A part of

Issue # 10 Thursday, Jan. 8, 1998

About the Author:

Charles Loyd McIntosh

In 1997 Charles Loyd McIntosh was a news writer for the Talledega Daily Home (www.dailyhome.com). He was a former reporter for The Western Star in Bessemer (a small city west of Birmingham), Alabama, and a former Sports Editor for the Clanton Advertiser. At the time he was writing for the Sideroad, Loyd was pursuing a Masters in English degree at the University of Montevallo, Alabama. An avid sports fan, soccer is Loyd's sport of choice, one he has been known to coach in the recent past.





"In many cases a new publicly funded stadium can be built and maintained in cities where many schools still have no text books, no central heating and metal detectors at the front doors."






"They didn't look at any of the outlying towns with acres of undeveloped land and a wealthier tax base, but decided they would hoist the tax burden on the poorest citizens in the county and maybe the state."



TABLE OF CONTENTS

Football or Public Education?



"People don't want art, they want football" - Ulrich Ruckriem, German sculptor

Continuing our discussion from last week on the scam artists known as sports team owners, we were talking about how the promise of high level professional sports can effectively cause a city or state to put everything on hold to get that domed stadium and Deion Sanders. I think it should come as no surprise that many cities (in America anyway) that have professional sports franchises typically have horrible public school systems and high crime rates.

Some examples:

  • Atlanta, the most dangerous city in America in 1996 and home of the Olympic Park bombing
  • Washington DC, bordering on bankruptcy, unable to put roofs on badly dilapidated schools and a convicted drug user in the mayor's office
  • Detroit, MI, for years one of the most dangerous cities in America

Add to that Miami, Los Angeles and New York's struggle with drugs, gang violence and organized crime on a daily basis. . . the list could go on and on.

In many cases a new publicly funded stadium can be built and maintained in cities where many schools still have no text books, no central heating and metal detectors at the front doors. This is one of those dirty little national secrets that seems to slip by us every day. And professional sports leagues continue to expand, dumping new teams in cities growing at a much too rapid rate while owners move their teams to cities willing to shell out millions of dollars for the privilege of going into debt.

The city where I live, Birmingham, Alabama, is beginning to suffer from this metropolitan envy syndrome. The city conducted a study recently to determine where the best location would be for a domed stadium. Birmingham wants to go ahead and build a domed stadium, then try and lure a team to the city. "If you build it, they will come."

What they found was that downtown Birmingham would be the best place, even though residents and businesses have been flocking out of downtown by the dozens over the past 15 years. They didn't look at any of the outlying towns with acres of undeveloped land and a wealthier tax base, but decided they would hoist the tax burden on the poorest citizens in the county and maybe the state.

It should come as no surprise the mayor of Birmingham, Richard Arrington, was a major player in this study, probably because he stands to make a killing if this thing goes through. No wonder downtown Birmingham was the best place for a domed stadium. It's also puzzling why a city that has temperatures no colder that 40 degrees Fahrenheit during most of the winter period should want an indoor stadium.

+++

[WHAT THE TASK ASKS]
Say whether each of these statements agrees with the article on publicly funded stadiums, answering yes or no and quoting the words that decide it.
1. Birmingham wants to secure a team before it builds a domed stadium.
2. The study found downtown Birmingham to be the best location for the stadium.
3. Charles Loyd McIntosh used to be the Sports Editor for The Western Star.

[DATASET EXTRACT]
+++

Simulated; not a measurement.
{"formula": "La5Pd2Al3", "space_group": "Cmcm", "property": "Bader charges", "method": {"name": "r²SCAN, with Bader's analysis of the density", "program": "our DFT code", "known_error": "In our tests on over 100 crystals, our DFT code's and VASP's mean charges of an element differed by 0.01 e in the median, and by about 0.3 e at most, in perchlorates, where our DFT code's match a calculation with all the electrons."}, "notes": ["Sites are numbered by element in the order of the structure's list, and are given only where an element's atoms differ by 0.05 e or more.", "A Bader charge is not an oxidation state: in a salt it's usually smaller, and in an alloy it also counts how the atoms share the space.", "Our own script averages the atoms' charges, and gives any maximum of the density on a bond between two like atoms of a non-metal or metalloid to those atoms.", "Electrons between the atoms, as in an electride, count as an atom's unless the density has a maximum there."], "structure": {"cell": {"a": 14.471, "b": 7.115, "c": 10.576}, "sites": [["La", "4c", 0, 0.1157, 0.25], ["La", "8e", 0.369, 0, 0], ["La", "8g", 0.2152, 0.7552, 0.25], ["Pd", "8f", 0, 0.1792, 0.5639], ["Al", "4c", 0, 0.5985, 0.25], ["Al", "8e", 0.1498, 0, 0]], "relaxed_in": "r²SCAN", "starting_structure": "a calculated one from the Open Quantum Materials Database"}, "values": {"mean_charges_e": {"La": 1.02, "Pd": -2.01, "Al": -0.36}, "charges_of_unlike_sites_e": {"La1": 1.36, "La2": 1.05, "La3": 0.82, "Al1": -0.11, "Al2": -0.48}, "mean_basin_volumes_Å3": {"La": 27.5, "Pd": 28.1, "Al": 26.1}}, "ground_state": {"method": "r²SCAN", "program": "our DFT code", "energy_above_hull_meV_per_atom": 29, "magnetic_order": "none"}, "run_times": {"this_property": ["Our DFT code, r²SCAN single point with Bader charges (20 atoms, 192 k-points): 45 s on 16 vCPUs (Intel Xeon)."]}}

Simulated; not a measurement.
{"formula": "Sr2CrN3", "space_group": "P-1", "property": "orbital make-up of the electronic states", "method": {"name": "r²SCAN, with Löwdin's projections of the states", "program": "our DFT code", "known_error": "In our tests on 61 crystals, our DFT code and VASP agreed within 0.05 eV on a centre and 1 point on a share nine times in ten, but another choice of orbitals often changes a share by 10 to 60% of itself, and typically moves a centre by 0.1 eV, or by 0.3 for an early metal's d and 0.7 for a metal's p."}, "notes": ["Our DFT code projects the states on free atoms' orbitals, made orthogonal by Löwdin's method, and our own script averages over energy, so counts and shares are approximate.", "A shell's centre is the mean energy of the middle 80% of its filled states, over all its element's atoms, and its marks are the means around their 10% and 90% points. Its count includes its share of the bonds, so a formally empty shell has one too.", "What a shell has below the lowest energy that is counted, as in the 2s bands of N, O and F, is left out, so its count can be short.", "Energies are from the valence-band top, and states are counted down to −12 eV. A shell may have gaps between its marks, so its centre is a mean and needn't be a level. Weight in a distant band can pull a mark far out, and the centre too.", "The shares of the highest filled and the lowest empty state are means over any states that are degenerate with them. Those within 0.3 eV can differ, since a flatter band nearby can outweigh that state.", "The rest of the states lies in shells that aren't named, such as most elements' outer s, or in no orbital, as between the atoms. Most metals' empty p shells aren't projected on, so their neighbours' counts and shares take in part of that weight.", "The empty d shell of Sr is projected on for the shares, and not for the counts.", "The d shell of Sr is wide enough to take in part of the neighbours' states, so its weight in the filled states can be too high."], "values": {"filled_shells": {"Cr 3d": {"electrons_per_atom": 4.4, "centre_eV": -3.64, "lower_mark_eV": -4.8, "upper_mark_eV": -0.5}, "N 2p": {"electrons_per_atom": 4.3, "centre_eV": -3.15, "lower_mark_eV": -4.6, "upper_mark_eV": -1.5}}, "shares_within_0.3_eV_of_the_valence_band_top_percent": {"Cr 3d": 64, "N 2p": 21, "Sr 4d": 9, "the rest": 7}, "shares_within_0.3_eV_of_the_conduction_band_bottom_percent": {"Cr 3d": 52, "Sr 4d": 26, "N 2p": 19, "the rest": 3}, "shares_of_the_highest_filled_state_percent": {"Cr 3d": 60, "N 2p": 27, "Sr 4d": 6, "the rest": 7}, "shares_of_the_lowest_empty_state_percent": {"Cr 3d": 45, "Sr 4d": 35, "N 2p": 17, "the rest": 2}}, "structure": {"cell": {"a": 5.717, "b": 5.952, "c": 6.644, "alpha": 72.94, "beta": 67.99, "gamma": 64.38}, "sites": [["Sr", "2i", 0.084, 0.1851, 0.1699], ["Sr", "2i", 0.3417, 0.557, 0.3031], ["Cr", "2i", 0.3617, 0.0575, 0.6819], ["N", "2i", 0.1327, 0.3541, 0.7372], ["N", "2i", 0.3089, 0.9162, 0.4923], ["N", "2i", 0.4004, 0.8377, 0.909]], "relaxed_in": "r²SCAN", "starting_structure": "a measured one from the Crystallography Open Database"}, "ground_state": {"method": "r²SCAN", "program": "our DFT code", "energy_above_hull_meV_per_atom": 0, "magnetic_order": "none"}, "notes_on_the_results": {"notes": ["The remaining notes are on the crystal's structure and ground state.", "At its size, the gap in r²SCAN is typically 20 to 40% too narrow, by our tests, and can be under half the real one."]}, "run_times": {"this_property": ["Our DFT code, r²SCAN single point with density of states, 2 runs (12 atoms, 180 k-points, 1,089-point k-mesh for the density of states): 21 to 24 s each on 16 vCPUs (AMD EPYC).", "Of these, the runs added for the analysis of the shells used 5.6 vCPU-minutes.", "Of these, the runs added for the analysis of the band edges used 6.4 vCPU-minutes."]}}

+++

[YOUR SOLUTION]
1. No: "Birmingham wants to go ahead and build a domed stadium, then try and lure a team to the city."
2. Yes: "What they found was that downtown Birmingham would be the best place"
3. No: "He was a former reporter for The Western Star in Bessemer (a small city west of Birmingham), Alabama, and a former Sports Editor for the Clanton Advertiser."